From JSON to insight with Snowflake
Dernière mise à jour : 10 févr.
Snowflake is a unique integrated data platform, conceived from the ground up for the cloud. Its patented multi-cluster, shared-data architecture features compute, storage and cloud services layers that scale independently, enabling any user to work with any data, with no limits on scale, performance or flexibility.
Snowflake supports modern data warehouses, augmented data lakes, advanced data science, intensive application development, secure data exchanges and integrated data engineering, all in one place, enabling data and BI professionals to make the most of their data. More important, Snowflake is secure and governed by design, and is delivered as a service with near-zero maintenance.
The Snowflake data cloud offers some truly powerful features. For example, its management of metadata allows for zero-copy cloning and time-travel. The compute layer can scale up and out at any time to handle complex and concurrent workloads, and you only pay for what you use. Furthermore, storage and compute are kept separate, ensuring anyone can access data without running into contention issues.
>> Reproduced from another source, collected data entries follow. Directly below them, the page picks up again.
Simulation summary

r2SCAN run on Ru3Ir3Nb2 in P-3m1, 2/2 superlattice finished: energy of formation = -0.4 eV per atom
PBEsol run on GaAlTi4O2 in P-3m1, 2/2 superlattice finished: energy of formation = -1.6 eV per atom
PBEsol run on AgTa3 in P4/mmm finished: energy of formation = 0.2 eV per atom
PET-OMat-S (machine-learned potential) run on Pd2VTa5 in P-4m2 finished: energy of formation = -0.1 eV per atom
LDA run on CuInBr4 in I-4 (remark: doubtful: it includes the strain energy of another functional's geometry) finished: energy of formation = -0.8 eV per atom
HSE06 run on Cu4Mg2CaSr in P4/mmm, 1/1 superlattice (remark: doubtful: it includes the strain energy of another functional's geometry) finished: energy of formation = 0.0 eV per atom
MACE-MPA-0 (machine-learned potential) run on Pd2IrFeLa2Sb4 in P2_1/m, 2/2 superlattice finished: energy of formation = -0.7 eV per atom
PBEsol run on BiSrHg4As in R-3m, 2/2 superlattice finished: energy of formation = -0.2 eV per atom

One of Snowflake’s most compelling features is its native support for semi-structured data. With Snowflake there is no need to implement separate systems to process structured and semi-structured data, which is crucial in the current times of Big Data and IoT. The process of loading a CSV or a JSON file is identical and seamless. Furthermore, Snowflake is a SQL platform so you can query both structured and semi-structured data using SQL with similar performance, no need to learn new programming skills.
Here we will show, using a simple example, how easy it is to load, query and analyze semi-structured data in Snowflake. We will specifically be looking into data from Twitter. This is particularly interesting given the volume of data produced by Twitter, and the fact that Twitter’s data model relies on semi-structured data, as tweets are typically encoded using JSON.
If you would like a more hands-on experience, you can set up your own Snowflake account and follow along with our example by copying and pasting the code. Please visit Snowflake here to sign up for a free trial. Because Snowflake is delivered as a service all you need to do is choose an edition of Snowflake - we recommend Entreprise - and a cloud platform/region – AWS, Azure or GCP (Snowflake is cloud agnostic, so your experience will be similar regardless of the platform you choose).
We will be playing with a JSON dataset containing tweets captured during the 2018 UEFA Champions League final match. You can download the JSON file - TweetsChampions.json - directly onto your computer from kaggle. Due to file size restrictions, we will be using SnowSQL, Snowflake’s command line client, to load the data from our computer into Snowflake. To install SnowSQL please visit Snowflake’s Repository.
Let us start by setting things up. Below you can see a screenshot of the Snowflake web UI. This is an extremely powerful tool and can be used to perform nearly any task in Snowflake. Here we will use the Worksheets specifically, to create and submit SQL queries and operations. Notice how the SQL results appear at the bottom of the page. Keep in mind most of these operations can be executed using other features of the web interface that do not require writing SQL.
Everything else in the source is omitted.